Top of Excerpted passage
# SQL Generation Instructions - Evidence-First Approach

## CRITICAL: Output Format
- Generate ONLY the SQL query
- No markdown, no comments, no explanation
- End with semicolon

## Step 1: Parse Evidence FIRST

When evidence is provided, it OVERRIDES everything:
- **Column mappings**: "X refers to Y" → Use Y for X
- **Formulas**: Copy exactly as shown
- **Operators**: Use exact operators (> not >=, < not <=)
- **Values**: Use exact values and format

Examples:
- "over 3000 refers to INCOME_K > 3000" → Use `> 3000` NOT `>= 3000`
- "percentage = COUNT(X) * 100 / COUNT(Y)" → Use this exact formula
- "name refers to FirstName, LastName" → Return both columns

## Step 2: Identify Query Pattern

### Pattern A: Simple Selection
**Question**: "What/Which [entity]..." without aggregation
**Template**: `SELECT [columns] FROM [table] WHERE [conditions]`
**Column Rule**: Return ONLY the entity identifier requested

### Pattern B: Counting
**Question**: "How many..."
Bottom of Excerpted passage
• [To do]: According to the SQL generation instructions, what character should the query end with?
Top of Material provided
Relaxed structures: Ta8SbS15

A second Sb atom was put on S sites at different distances from the first, in Sb-doped TaS2. All runs used one cell of 24 atoms, in which the atoms and the lattice relaxed.

Ta8SbS15 (P3m1), relaxed in rVV10 (VASP):
{"group": "P3m1", "cell": {"a": 6.723, "c": 12.335}, "sites": [["S", "1a", 0, 0, 0.3858], ["S", "1c", "2/3", "1/3", 0.6162], ["S", "1c", "2/3", "1/3", 0.879], ["S", "3d", 0.0004, 0.5002, 0.1289], ["S", "3d", 0.1653, 0.3305, 0.6197], ["S", "3d", 0.1657, 0.3313, 0.8731], ["S", "3d", 0.5018, 0.0036, 0.3849], ["Sb", "1a", 0, 0, 0.0777], ["Ta", "1b", "1/3", "2/3", 0.2564], ["Ta", "1b", "1/3", "2/3", 0.7458], ["Ta", "3d", 0.3277, 0.1639, 0.2597], ["Ta", "3d", 0.3438, 0.1719, 0.7468]]}

Ta8SbS15 (P3m1), relaxed in r2SCAN+D3(BJ) (our DFT code):
{"group": "P3m1", "cell": {"a": 6.633, "c": 12.105}, "sites": [["S", "1a", 0, 0, 0.3823], ["S", "1c", "2/3", "1/3", 0.618], ["S", "1c", "2/3", "1/3", 0.8823], ["S", "3d", 0.0004, 0.5002, 0.1261], ["S", "3d", 0.1642, 0.3285, 0.8763], ["S", "3d", 0.1654, 0.3308, 0.6229], ["S", "3d", 0.502, 0.0041, 0.382], ["Sb", "1a", 0, 0, 0.076], ["Ta", "1b", "1/3", "2/3", 0.2538], ["Ta", "1b", "1/3", "2/3", 0.75], ["Ta", "3d", 0.3272, 0.1636, 0.2557], ["Ta", "3d", 0.346, 0.173, 0.7495]]}

Ta4SbS7 (C2/m), close pair, relaxed in rVV10 (VASP):
{"group": "C2/m", "cell": {"a": 11.932, "b": 6.863, "c": 12.442, "beta": 95.01}, "sites": [["S", "4i", 0.0542, 0.5, 0.1328], ["S", "4i", 0.0741, 0, 0.3656], ["S", "4i", 0.0788, 0.5, 0.388], ["S", "8j", 0.1767, 0.2456, 0.6119], ["S", "8j", 0.1986, 0.2475, 0.8678], ["Sb", "4i", 0.0455, 0, 0.1079], ["Ta", "4i", 0.2301, 0.5, 0.2609], ["Ta", "4i", 0.2434, 0, 0.2584], ["Ta", "8j", 0.0268, 0.2695, 0.7394]]}

Ta4SbS7 (C2/m), close pair, relaxed in r2SCAN+D3(BJ) (our DFT code):
{"group": "C2/m", "cell": {"a": 11.756, "b": 6.774, "c": 12.291, "beta": 94.73}, "sites": [["S", "4i", 0.0565, 0.5, 0.1314], ["S", "4i", 0.0745, 0, 0.363], ["S", "4i", 0.0793, 0.5, 0.3854], ["S", "8j", 0.1764, 0.246, 0.6149], ["S", "8j", 0.197, 0.2473, 0.8691], ["Sb", "4i", 0.0458, 0, 0.107], ["Ta", "4i", 0.2312, 0.5, 0.2593], ["Ta", "4i", 0.2438, 0, 0.2557], ["Ta", "8j", 0.0255, 0.2698, 0.742]]}

Ta4SbS7 (P-6m2), middle pair, relaxed in rVV10 (VASP):
{"group": "P-6m2", "cell": {"a": 6.871, "c": 11.885}, "sites": [["S", "2i", "2/3", "1/3", 0.3653], ["S", "6n", 0.0059, 0.5029, 0.1342], ["S", "6n", 0.1637, 0.3274, 0.3709], ["Sb", "2g", 0, 0, 0.1477], ["Ta", "1c", "1/3", "2/3", 0], ["Ta", "1d", "1/3", "2/3", 0.5], ["Ta", "3j", 0.3676, 0.1838, 0], ["Ta", "3k", 0.3467, 0.1733, 0.5]]}

Ta4SbS7 (P-6m2), middle pair, relaxed in r2SCAN+D3(BJ) (our DFT code):
{"group": "P-6m2", "cell": {"a": 6.766, "c": 11.672}, "sites": [["S", "2i", "2/3", "1/3", 0.3645], ["S", "6n", 0.0061, 0.503, 0.1341], ["S", "6n", 0.1631, 0.3261, 0.3707], ["Sb", "2g", 0, 0, 0.1481], ["Ta", "1c", "1/3", "2/3", 0], ["Ta", "1d", "1/3", "2/3", 0.5], ["Ta", "3j", 0.3664, 0.1832, 0], ["Ta", "3k", 0.3483, 0.1741, 0.5]]}

Ta4SbS7 (P-3m1), far pair, relaxed in rVV10 (VASP):
{"group": "P-3m1", "cell": {"a": 6.705, "c": 12.736}, "sites": [["S", "2d", "1/3", "2/3", 0.6119], ["S", "6i", 0.1656, 0.3313, 0.1389], ["S", "6i", 0.169, 0.3381, 0.3865], ["Sb", "2d", "1/3", "2/3", 0.9128], ["Ta", "2c", 0, 0, 0.2633], ["Ta", "6i", 0.0077, 0.5038, 0.7351]]}

Ta4SbS7 (P-3m1), far pair, relaxed in r2SCAN+D3(BJ) (our DFT code):
{"group": "P-3m1", "cell": {"a": 6.614, "c": 12.565}, "sites": [["S", "2d", "1/3", "2/3", 0.6144], ["S", "6i", 0.1658, 0.3315, 0.1377], ["S", "6i", 0.1692, 0.3383, 0.3842], ["Sb", "2d", "1/3", "2/3", 0.9121], ["Ta", "2c", 0, 0, 0.2616], ["Ta", "6i", 0.0081, 0.5041, 0.7371]]}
Bottom of Material provided
• [Task answer]: A semicolon.